Dan Florness
Chief Financial Officer
We are not saying we’re not. What we’re saying is, if our growth, like I said, in part of my commentary it was, the focus, the spotlight of every question that comes in is about gross margin here, here or there. And we are not going to jump out the window. If we report a quarter with 51 or 50.9 or 51.1 gross margin, we are seeing a tremendous amount of growth in our business right now, from non-fasteners, we are seeing improvements in fasteners, we see great trends in fasteners, but the year over numbers are what they are and it’s disproportionate to large account business.

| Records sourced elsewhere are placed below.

DFT results

According to B3PW91, Ca2AlBiO6 [I4/m] has a theoretical band gap Eg of 3.33 eV.
According to r2SCAN, Y4Sb3S [Pmm2] (+1.5% (100) biaxial strain) has a largest Y–ligand distance in the first coordination shell of 3.158 Å and a strain perpendicular to the (100) plane of -1.184 %.
At the MS0 level, Mn2Ag5Ga [P2/m] shows a density of states within about 0.4 eV of the Fermi energy of 0.408 states/eV per atom and a largest atomic spin magnetic moment of 4.170 μ_B.
At the r2SCAN level, Mo2V2C3 [R3m] (at 4 GPa) shows a V/N of 10.4 Å³ per atom.
At the r2SCAN+D3(BJ) level, C3H6N6O5 [P21/c] shows a largest N–ligand distance in the first coordination shell of 1.390 Å.
According to PBEsol, V2PdAu [P4/mmm] (on the lattice of V2PdCu) has a C13 of 242.8 GPa, a C33 of 475.6 GPa, a C44 of 177.3 GPa and an isotropic Poisson ratio (VRH) of 0.323.
According to PBEsol, Ca4Bi2O [I4/mmm] (+4.5% (100) biaxial strain) has a theoretical smallest direct gap of 0.665 eV.
At the PBEsol level, Cs2NbBr4I2 [I4/mmm] shows a density of states within about 0.2 eV of the Fermi energy of 1.057 states/eV per atom.
According to PBEsol, ordered In0.5Ga0.5N [R3m] has a V/N of 13.4 Å³ per atom.
According to PET-OMat-S (machine-learned potential), MnPd7 [Cmmm] has a lowest optical-branch frequency at the BZ center (negative for an imaginary mode) of 88.25 cm-1.
At the LDA level, C10H8BrAs3O2 [P21/m] shows an electron effective mass of 3.21 m_0.
At the r2SCAN level, Ti5VAlC3 [R3m] (+1% uniaxial strain parallel to [0001]) shows a density of states within about 0.2 eV of the Fermi energy of 0.493 states/eV per atom, a spin polarisation of the electronic states near the Fermi level of 45.16 % and a largest atomic spin magnetic moment of 1.322 μ_B.
According to r2SCAN, AlGa3P2As2 [Cm] has a minimum first-shell coordination distance d_min of Al of 2.389 Å and a largest Al–ligand distance in the first coordination shell of 2.453 Å.
According to PET-OMAD-S (machine-learned potential), MoPd [R-3m] has a formation energy from the elements of 0.09 eV per atom.
According to PBEsol, HfZr3CN2 [Imm2] has a theoretical band gap Eg of 0.00 eV.
According to PBEsol, TaTi2C2 [P63/mmc] has a length of lattice vector a of 3.087 Å, a unit cell dimension c of 15.13 Å, a mass density of 7.998 g/cc and a mean NN distance of 2.101 Å.
According to HSE06, Ca4As2ClI [R3m] (R3m configuration, 10% heteroatomic pairs) has a theoretical band gap Eg of 0.00 eV.
At the r2SCAN level, WMoGeSi3 [P4mm] (+2.25% biaxial strain in the (001) plane) shows a length of lattice vector a of 3.309 Å, a unit cell dimension c of 7.855 Å, a mass density of 8.433 g/cc, a mean NN distance of 2.575 Å, a minimum first-shell coordination distance d_min of Ge of 2.594 Å and a largest Ge–ligand distance in the first coordination shell of 2.732 Å.
At the PBEsol level, cadmium metasilicate [P21/c] (+1% uniaxial strain parallel to [010]) shows an electron effective mass of 0.37 m_0.
According to PBEsol, RhNi2Cu2Al5 [P4mm] has a V/N of 12.5 Å³ per atom.
At the rVV10 level, ZnCoSe2 [P-4m2] shows a magnetic moment per atom of 0.00 μ_B/atom.
According to HSE06, Mg3LuAl2N3O3 [C2/m] has a formation energy from the elements of -1.99 eV per atom.
According to r2SCAN, Cu2GeS3 [Imm2] (+4.5% biaxial strain in the (100) plane) has a V/N of 19.3 Å³ per atom.
According to r2SCAN, Sc2Fe17 [R-3m] (remark: doubtful: it includes the strain energy of another functional's geometry) has a formation energy from the elements of 0.08 eV per atom.
According to PET-OMat-S (machine-learned potential), YTiF6 [Fm-3m] (-1% (110) biaxial strain) has a V/N of 18.0 Å³ per atom.
At the rVV10 level, C4H3Cl2NS [P21/c] (at 1.5 GPa) shows an electron effective mass of 1.47 m_0.
According to optPBE-vdW, CoIrPt4Al8 [C2/m] has a density of states within about 0.4 eV of the Fermi energy of 0.203 states/eV per atom.
According to HSE06, W4IrRhAl6 [P-3m1] (remark: doubtful: it includes the strain energy of another functional's geometry) has a formation energy from the elements of -0.39 eV per atom.
According to PBEsol, Au6Cd [R-3] has a V/N of 17.4 Å³ per atom.
At the LDA level, TiTaW4 [F-43m] shows a density of states within about 0.2 eV of the Fermi energy of 0.559 states/eV per atom.
At the r2SCAN level, Hg4SSe2Te [R3m] (-0.75% (10-10) biaxial strain) shows an energy relative to the unstrained structure of 0.599 meV atom⁻¹ and a mean in-plane stress (negative in compression) of -0.442 GPa.
At the r2SCAN level, V2GaC MAX phase (+2% (0001) biaxial strain) shows a length of lattice vector a of 2.976 Å, a unit cell dimension c of 12.59 Å, a mass density of 6.317 g/cc, a mean NN distance of 2.192 Å, a minimum first-shell coordination distance d_min of Ga of 2.694 Å and a largest Ga–ligand distance in the first coordination shell of 2.976 Å. As measured, unstrained V2GaC (MAX phase, P63/mmc) has a = 2.93, c = 12.84 Å. As measured, unstrained V2GaC (P63/mmc) has a density of 6.39 g/cm³ (theoretical density from lattice parameters).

If the small customer was growing as fast with us and we had that that mix in our numbers, we are being challenged by mix in a massive way, all these things that are under the hood that we talked about, the vending -- improvements in vending gross margin, the improvements in our sourcing, the things we do everyday, the improvements over the years in our freight, all these things are structural changes we are making to combat the massive change in customer and product mix that occur in our business. When I joined Fastenal in 1996, 4% of our business was national account, today its 44%. If I add large reasonable accounts more than 50% of our business today is a large multi-location customer. When I joined Fastenal in 1996, I think at that time fasteners were about 80%, 85% of our business, today they dropped in half to low 40s, but during that timeframe, we've managed all the structural components within the respective product categories and end market categories and we’ve basically had a gross margin that has been unchanged. There has been periods of turmoil, but, yes, you have a business that goes from $220 million a year to $3.5 billion a year in 17 years that comes to the [third-party].